Started Sept. 15, completed Dec. 7, this 8000-piece art puzzle by Francisco de Goya ranks within the top few puzzles I've done in terms of difficulty. The very limited color palette, the dominance of muted and dark hues, and the fact that the image on the accompanying box didn't match the colors of the puzzle, made this one especially challenging. On the other hand, the painting's composition, punctuated by the square light-box and white shirt, and then emanating outwards into darker peripheries, made this one a real pleasure 'to watch grow.'

 

*****

 

I thought this might be a good time to provide some context about the painting itself - The Shootings of May 3rd, 1808 - which is very significant both in terms of Spanish art and art history in general. The text below is an excerpt from smarthistory.khanacademy.org/romanticism-in-spain.html:

 

Goya's dark vision

This painting offers an excellent example of the radical stylistic shift that rejects Neo-Classicism. Goya presents us with a dark vision of innocent Spaniards executed by a Napoleonic firing squad. In order to offer an explanation of what this event meant to Goya, we first need to introduce a little history.

 

The Napoleonic Empire

Napoleon Bonaparte, who, in a coup d'etat in 1799 seized control of post-revolutionary France from the weak governing body, the Directory. Napoleon eventually consolidated his power, and with a nod to Charlmagne and the Caesars declared himself Emperor. At the height of his power, Napoleon's empire included France, the low countries (Belgium, Luxembourg, and The Netherlands), Germany, Italy, Spain, and much of north Africa and the Near East. It is, of course, Spain that we need to focus on here.

 

By the end of the 18th century, Goya's talents had been rewarded and he had attained the post of First Painter to the Spanish monarch, King Charles IV. This enviable position was to be short lived, due to the poor judgment of the King. Early in the new century, Charles became convinced that Great Britain, which had previously wrest control of the world's seas from Spain, intended to invade its historical enemy.

 

The Crown's defensive response was catastrophic. Charles invited Napoleon Bonaparte to bring troops onto Spanish soil in order to defend against Great Britain, their great mutual enemy. The French recognized King Charles's fateful request as an admission of weakness and seized Spain. Eventually, Napoleon's brother, not the English, would replace Charles on the Spanish throne.

 

Initially, Goya, like many Spanish intellectuals, welcomed the French. Spain had been declining in wealth and power since the 16th century and had managed to avoid the beneficial revolutions in science, philosophy and industry that were then transforming Northwestern Europe. Intellectuals hoped that France would impose its modern Enlightenment culture on an increasingly reactionary Spain.

§ **Questions to answer**
(A) Using the page excerpt on the Goya puzzle and painting, answer these short questions.
(i) How many pieces does the puzzle have?
(ii) What post had Goya attained by the end of the 18th century?
(iii) Since which century had Spain been declining in wealth and power?
(B) Decide whether each statement below agrees with the page excerpt on the Goya puzzle and painting, replying yes or no and quoting the words that settle the matter.
(i) The picture on the box had the same colors as the puzzle.
(ii) Charles asked Napoleon Bonaparte to bring troops into Spain.
(iii) Goya opposed the French from the outset.

§ **Data extract**
Relaxed crystal structures

SrInSn (P63/mmc), relaxed in r2SCAN:
{"group": "P6_3/mmc", "cell": {"a": 4.816, "c": 18.873}, "sites": [["Sr", "2a", 0, 0, 0], ["Sr", "2b", 0, 0, 0.25], ["In", "4f", "1/3", "2/3", 0.1586], ["Sn", "4f", "1/3", "2/3", 0.61]]}

BaInSn (Imm2), relaxed in r2SCAN:
{"group": "Imm2", "cell": {"a": 4.891, "b": 10.023, "c": 8.525}, "sites": [["Ba", "2a", 0, 0, 0.54], ["Ba", "2b", 0, 0.5, 0.4927], ["In", "4d", 0, 0.1868, 0.1931], ["Sn", "4d", 0, 0.2487, 0.859]]}

BaTlSn (P63/mmc), relaxed in r2SCAN:
{"group": "P6_3/mmc", "cell": {"a": 4.991, "c": 19.869}, "sites": [["Ba", "2a", 0, 0, 0], ["Ba", "2b", 0, 0, 0.25], ["Tl", "4f", "1/3", "2/3", 0.1558], ["Sn", "4f", "1/3", "2/3", 0.6105]]}

BaInSn (Pnma), relaxed in r2SCAN:
{"group": "Pnma", "cell": {"a": 5.272, "b": 4.648, "c": 17.174}, "sites": [["Ba", "4c", 0.4782, 0.25, 0.8807], ["In", "4c", 0.9947, 0.25, 0.2118], ["Sn", "4c", 0.0828, 0.25, 0.045]]}

Relaxed structures from a DFT study of P on N's site in InN (P63mc)

They can include metastable forms and reference structures, such as a clean host or a free molecule. Learned potentials proposed many of the starting structures, and made any amorphous part.

A periodic cell (In36N35P), relaxed in r2SCAN:
72
Lattice="10.6423 0 0 5.3212 9.2165 0 0 0 11.4437" pbc="T T T"
In 5.329 5.126 0.008
P 10.642 2.042 2.129
N 14.169 8.149 2.149
N 3.594 2.049 2.151
N 7.05 2.05 2.151
N 5.323 5.12 2.171
N 8.847 5.153 2.152
N 12.44 5.155 2.15
N 7.116 8.153 2.151
N 10.642 8.19 2.162
In 5.322 1.018 2.849
In 3.544 4.093 2.84
In 7.099 4.092 2.841
In 5.321 7.174 2.841
In 8.872 7.167 2.849
In 12.411 7.168 2.848
In 8.681 0.914 2.948
In 10.644 4.305 2.948
In 1.961 0.917 2.951
N 5.329 1.024 5.016
N 3.557 4.103 5.01
N 7.1 4.103 5.011
N 5.329 7.171 5.011
N 8.881 7.177 5.017
N 12.419 7.176 5.015
N 1.819 1.007 5.103
N 8.84 1.008 5.099
N 10.649 4.145 5.1
In 3.585 2.072 5.732
In 7.075 2.072 5.731
In 10.65 2.054 5.662
In 5.329 5.126 5.709
In 8.847 5.143 5.732
In 12.453 5.143 5.731
In 7.102 8.163 5.734
In 10.652 8.199 5.717
In 14.198 8.165 5.731
N 10.641 2.048 7.854
N 3.572 2.064 7.885
N 7.069 2.064 7.884
N 5.32 5.12 7.88
N 8.842 5.135 7.884
N 12.442 5.133 7.884
N 7.093 8.163 7.886
N 10.642 8.193 7.884
N 14.191 8.163 7.884
In 1.795 1.012 8.484
In 8.845 1.011 8.484
In 10.641 4.122 8.484
In 5.321 1.019 8.592
In 3.554 4.101 8.593
In 7.086 4.101 8.591
In 5.32 7.159 8.593
In 8.872 7.171 8.593
In 12.411 7.171 8.59
N 1.819 1.006 10.641
N 8.839 1.008 10.64
N 10.648 4.149 10.639
N 5.328 1.027 10.754
N 3.554 4.1 10.761
N 7.102 4.099 10.759
N 5.327 7.175 10.76
N 8.874 7.173 10.754
N 12.422 7.174 10.751
In 10.651 2.057 11.132
In 3.542 2.044 11.427
In 7.115 2.043 11.427
In 8.889 5.118 11.428
In 12.409 5.12 11.426
In 7.102 8.214 11.427
In 10.649 8.197 11.436
In 14.194 8.215 11.426

A periodic cell (In36N35P, charge +2), relaxed in r2SCAN:
72
Lattice="10.6423 0 0 5.3212 9.2165 0 0 0 11.4437" pbc="T T T"
N 9.308 1.279 0.245
In 7.191 2.103 0.173
In 14.283 8.247 0.172
P 10.237 1.811 1.708
N 3.474 2.018 2.14
N 5.259 5.082 2.136
N 8.77 5.143 2.136
N 12.356 5.067 2.141
N 7.068 8.089 2.136
N 10.598 8.165 2.142
N 6.966 2.019 2.318
N 14.101 8.093 2.316
In 1.763 0.897 2.762
In 3.499 4.067 2.83
In 10.529 4.143 2.765
In 8.846 7.152 2.844
In 5.204 0.967 2.865
In 7.026 4.101 2.861
In 5.29 7.106 2.861
In 12.31 7.092 2.862
In 8.56 0.843 3.19
N 1.75 1.009 4.953
N 5.289 0.989 5.023
N 3.545 4.095 4.993
N 7.063 4.115 5.018
N 10.618 4.086 4.96
N 5.32 7.131 5.017
N 8.877 7.176 5.004
N 12.37 7.161 5.02
N 8.826 1 5.357
In 3.538 2.053 5.65
In 6.963 2.113 5.722
In 10.693 2.079 5.686
In 5.302 5.109 5.749
In 8.833 5.134 5.657
In 12.417 5.114 5.65
In 14.178 8.046 5.721
In 7.085 8.157 5.656
In 10.627 8.184 5.755
N 3.639 2.072 7.814
N 8.831 5.154 7.816
N 12.485 5.184 7.815
N 7.104 8.144 7.814
N 7.087 2.096 7.901
N 5.338 5.127 7.915
N 10.674 8.209 7.924
N 14.227 8.159 7.9
In 8.876 1.026 8.015
N 10.725 2.095 8.038
In 1.954 0.94 8.417
In 10.66 4.294 8.415
In 5.365 1.037 8.623
In 3.557 4.1 8.559
In 7.11 4.121 8.613
In 5.35 7.167 8.611
In 8.885 7.179 8.562
In 12.45 7.197 8.627
N 1.982 0.976 10.583
In 10.923 2.214 10.603
N 10.704 4.307 10.58
N 3.573 4.11 10.727
N 8.914 7.197 10.72
N 5.479 1.067 10.789
N 7.142 4.092 10.777
N 5.34 7.213 10.775
N 12.529 7.281 10.793
In 3.645 2.071 11.425
In 5.347 5.137 11.427
In 8.899 5.156 11.422
In 12.485 5.191 11.427
In 7.138 8.204 11.422
In 10.681 8.217 11.433

A periodic cell (In36N35P, charge +4), relaxed in r2SCAN:
72
Lattice="10.6423 0 0 5.3212 9.2165 0 0 0 11.4437" pbc="T T T"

§ **Numbered responses**
(A)
(i) 8000
(ii) First Painter to the Spanish monarch, King Charles IV
(iii) The 16th century

(B)
(i) No: "the image on the accompanying box didn't match the colors of the puzzle"
(ii) Yes: "Charles invited Napoleon Bonaparte to bring troops onto Spanish soil"
(iii) No: "Initially, Goya, like many Spanish intellectuals, welcomed the French."